Book Talk: Peter Donahue's THREE SIDES WATER
Name:
Book Talk: Peter Donahue's THREE SIDES WATER
Date:
June 22, 2018
Time:
6:00 PM - 7:30 PM PDT
Website:
https://www.peterdonahue.org/
Event Description:
Join us in celebrating award-winning author Peter Donahue’s new book Three Sides Water with novelist Scott Elliott at Port Angeles Public Library on Friday, June 22, 2018. Washington author Peter Donahue will read from his new book Three Sides Water at Port Angeles Public Library with novelist Scott Elliott on Friday, June 22, 2018 at 6:00 PM. In his latest work of literary fiction, Donahue distills the raw and vivid world of the Olympic Peninsula into a stunning work that challenges what it means to live life with purpose and integrity.
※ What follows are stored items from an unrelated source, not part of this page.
# Growing a film: the amorphous limit and substrates: BaSr2Br3Cl3, polymorph F1

The nominal charges in BaSr2Br3Cl3 are Ba +2, Sr +2, Br -1 and Cl -1.

Five copies of S1, of 108 atoms each, were melted in the learned potential at 2500 K, which is superheated and no melting point, and held there for 8 ps. Each liquid was relaxed as it stood, and also cooled from 1875 to 500 K at 43 K/ps and then relaxed.

To melt it, the crystal was expanded and heated in steps. The slowest element's mean square displacement in each step, as the median of the five, and then in each held liquid over its second half:
```
1200 K  0.65 Å²
1600 K  1.47 Å²
2000 K  2.30 Å²
2500 K  4.88 Å²
in the liquids: 10.3 14.0 14.6 11.7 14.7 Å²
```

Energies in meV/atom at 0 K. Strongest Bragg peak (S1 has 0.99; above 0.5 not counted as a glass). Share of the nominal anions bonded to another one.
```
melt  quench   E - E(S1)  V/V(S1)  Bragg peak  paired anions
   1  at once     +106.8     1.13        0.15           0.00
   2  at once     +117.2     1.12        0.11           0.00
   3  at once     +116.5     1.18        0.09           0.00
   4  at once     +107.7     1.16        0.08           0.00
   5  at once     +111.2     1.15        0.09           0.00
   1  cooled      +108.1     1.18        0.13           0.00
   2  cooled      +106.7     1.14        0.09           0.00
   3  cooled      +103.9     1.15        0.09           0.00
   4  cooled      +103.4     1.14        0.09           0.00
   5  cooled       +97.9     1.15        0.17           0.00
at once: 5 glasses, lowest +106.8, mean +111.9, standard deviation 4.8
cooled: 5 glasses, lowest +97.9, mean +104.0, standard deviation 3.9
```

The samples are small and were cooled in picoseconds, so a real amorphous film would lie lower, and the limit is an upper bound. The standard deviation is between melts, and leaves out the error of the potential. Only lattices were compared, with nothing calculated of the interface or of reactions at it. Matches in large cells often arise by chance.

The pair distribution of all atoms in S1 and in the cooled glasses, broadened by 0.05 Å.

Each close polymorph's matches follow. Planes are indexed in the conventional cell on the first line, and a positive strain stretches the film.

```
F1: Pnma, a b c 7.942 4.646 9.229, angles 90.0 90.0 90.0, from DFT, at this ordering's positions with shared sites taken as one
substrate  face        film plane  cells, film:substrate  area (Å²)  film's strains (%)
CdTe       (1 1 1)     (0 0 1)                       1:2       36.9  +0.60 -0.72
KBr        (0 0 1)     (1 0 0)                       1:2       42.7  +0.17 -0.52
MgF2       (0 0 1)     (1 0 0)                       1:2       42.2  -0.42 -1.10
TiO2       (0 0 1)     (1 0 0)                       1:2       42.0  -0.69 -1.37
SiC        (0 0 0 1)   (0 0 1)                       2:9       73.6  +0.56 -0.76
Cu         (1 1 1)     (0 0 1)                      2:13       71.4  -1.01 -2.31
substrates that match: 11 of 29, the first 6 shown
```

THE BOOK Across the dramatic landscape of the Pacific Northwest’s Olympic Peninsula, Donahue’s characters take extraordinary actions to transcend the limitations imposed upon them. Marguerite struggles with the emotional aftermath of sexual assault amidst the mysticism and untamed wilderness of the Pacific coast in the 1920s. Avery navigates life as a “juvenile delinquent” while the social and political convulsions of the 1960s transform the world around him. Chris escapes the present-day mill town where he grew up, only to find he must reconcile his true self with the troubling persona he’s taken on. THE AUTHOR Peter Donahue is the author of the novels Clara and Merritt and Madison House, winner of the 2005 Langum Prize for American Historical Fiction, and the short story collection The Cornelius Arms. He is co-editor of the 2016 edition of the memoir Seven Years on the Pacific Slope and the anthologies Reading Seattle and Reading Portland. His Retrospective Review column on Northwest literature has appeared in Columbia: The Magazine of Northwest History since 2005. He teaches at Wenatchee Valley College at Omak and lives in Winthrop, Washington. In addition to reading passages from each of the short novels in Three Sides Water, Peter will be spending some time discussing Olympic Peninsula literature and fielding questions from the audience.